Certain emerging non-volatile memory technologies, such as resistive RAM (ReRAM), are compatible with standard CMOS logic processes. This means it may be possible to integrate them directly into the die of a compute chip, such as a GPU or an accelerator. This project investigates such monolithically integrated accelerator-main memory chips. Similar to stacking DRAM dies over a logic die, monolithic 3D integration of main memory uses the vertical dimension to enable close physical proximity between main memory and compute logic. But because there are no die crossings between the compute logic and an on-die main memory system, much higher wiring density can be achieved, resulting in a massively parallel connection to main memory. This results in higher memory bandwidth, lower data movement, and lower power consumption.

People:

Faculty

  • Donald Yeung
  • Martin Peckerar
  • Bruce Jacob
  • Students

  • Suhwan Hong
  • Harold Park
  • Yinuo Wang
  • Alumni

  • Meenatchi Jagasivamani
  • Rachid Jamil
  • Luyi Kang
  • Shang Li
  • Xiangyu Mao
  • Brendan Sheehy
  • Devesh Singh
  • Candace Walden
  • Hung-Yu Yeh
  • We are collaborating with IBM Research; our contacts at IBM include Dirk Pfeiffer and Takashi Ando. We are also collaborating with Northrop Grumman; our contacts at NG include Louise Sengupta and Isidoros Doxas.
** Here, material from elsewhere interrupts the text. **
ML estimates for possibly hypothetical materials

Q: What does ML-r2SCAN with HSE06 band edges give for Mg replacing Sr (MgSr) in orthorhombic SrCa<sub>2</sub>S<sub>3</sub> (space group Immm, orthorhombic) (remark: further charges may be stable)?
A: The (0/−1) acceptor level above the valence band is 3.6 eV.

# Neural-network predictions for possibly hypothetical materials (not simulated directly)

We ran ML-r²SCAN+U on MgFeP2O7 [P-1] (remark: without LO-TO splitting) and found that its highest Γ-point phonon frequency is 1186 cm^-1. We ran ML-r²SCAN with HSE06's shift on melt-quenched amorphous Si18As16Te16Se50 (remark: a learned potential made the glass; this method failed a lab check) and found that its predicted Eg (Tauc) is 1.49 eV. We ran ML-r²SCAN on a learned potential's paths on Va_O migration in Mg3GeO [Pm-3m] (ion charge: -2, path: the easiest) and found that its migration barrier Em is 3.36 eV. When Nb3Ga2 on Si(111) is calculated with ML-r²SCAN, the interfacial energy σ is 0.77 J m⁻².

    We are also a member of the University Partnership Program at Global Foundries; our contact at GF is Claudia Kretzschmar.

    Publications:

  • Devesh Singh and Donald Yeung. MORSE: Memory Overwrite Time Guided Soft Writes to Improve ReRAM Energy and Endurance. In Proceedings of the 33rd International Conference on Parallel Architectures and Compilation Techniques. Long Beach, CA. October 2024.
    (pdf)
  • Martin Peckerar, Po-Chun Huang, Rachid Ahmad Jamil, Bruce Jacob, and Donald Yeung. Critical Issues in Advanced ReRAM Development. In Proceedings of the 9th International Symposium on Memory Systems. Alexandria, VA. October 2023.
    (pdf)
  • Candace Walden, Devesh Singh, Meenatchi Jagasivamani, Shang Li, Luyi Kang, Mehdi Asnaashari, Sylvain Dubois, Bruce Jacob, and Donald Yeung. Monolithically Integrating Non-Volatile Main Memory Over the Last-Level Cache. ACM Transactions on Architecture and Code Optimization. Vol. 18, No. 4, Article 48. July 2021.
    (ACM digital library distribution)
  • Meenatchi Jagasivamani, Candace Walden, Devesh Singh, Luyi Kang, Mehdi Asnaashari, Sylvain Dubois, Bruce Jacob, and Donald Yeung. Tileable Monolithic ReRAM Memory Design. In Proceedings of the IEEE Symposium on Low-Power and High-Speed Chips and Systems. Tokyo, Japan. April 2020.
    (pdf)
  • Meenatchi Jagasivamani, Candace Walden, Devesh Singh, Luyi Kang, Shang Li, Mehdi Asnaashari, Sylvain Dubois, Bruce Jacob, and Donald Yeung. Analyzing the Monolithic Integration of a ReRAM-based Main Memory into a CPU's Die. IEEE Micro (Special Issue on Monolithic 3D Architectures). Vol. 39, Issue 6. November/December 2019.
    (IEEE digital library distribution)
  • Meenatchi Jagasivamani, Candace Walden, Devesh Singh, Luyi Kang, Shang Li, Mehdi Asnaashari, Sylvain Dubois, Donald Yeung, and Bruce Jacob. Design for ReRAM-based Main-Memory Architectures. In Proceedings of the 5th International Symposium on Memory Systems. Washington, D.C. September 2019.
    (pdf)
  • Meenatchi Jagasivamani, Candace Walden, Devesh Singh, Luyi Kang, Shang Li, Mehdi Asnaashari, Sylvain Dubois, Bruce Jacob, and Donald Yeung. Memory Systems Challenges in Realizing Monolithic Computers. In Proceedings of the 4th International Symposium on Memory Systems. National Harbor, MD. October 2018.
    (pdf)
  • Research Summary:

    This project is multi-disciplinary, involving research in computer architecture, circuits and devices, physical design, and applications.

    Architecture Research

    Our project is undertaking computer architecture research to investigate different organizations for on-die memory systems. The goal is to create and make use of massive memory-level parallelism that can become possible. In the past, one architecture we have considered is a large tiled CPU (illustrated below) with integrated ReRAM. In this architecture, it is natural to distribute the main memory system across tiles by integrating a portion of the ReRAM into each compute tile. (The ReRAM is physically integrated over the tile's local L2 slice to form a 3D L2 / main memory module; see Physical Design research below). In essence, this is a distributed memory architecture all integrated on a single die. Moreover, in addition to the per-tile ReRAM, each compute tile also includes its own memory controller, providing the local core with a dedicated channel to a local portion of the ReRAM main memory. Each core can still access remote main memory modules across the on-chip network; however, data movement is virtually eliminated when the application's data can be partitioned across the main memory modules such that the cores' memory accesses are destined primarily to the local portion of main memory.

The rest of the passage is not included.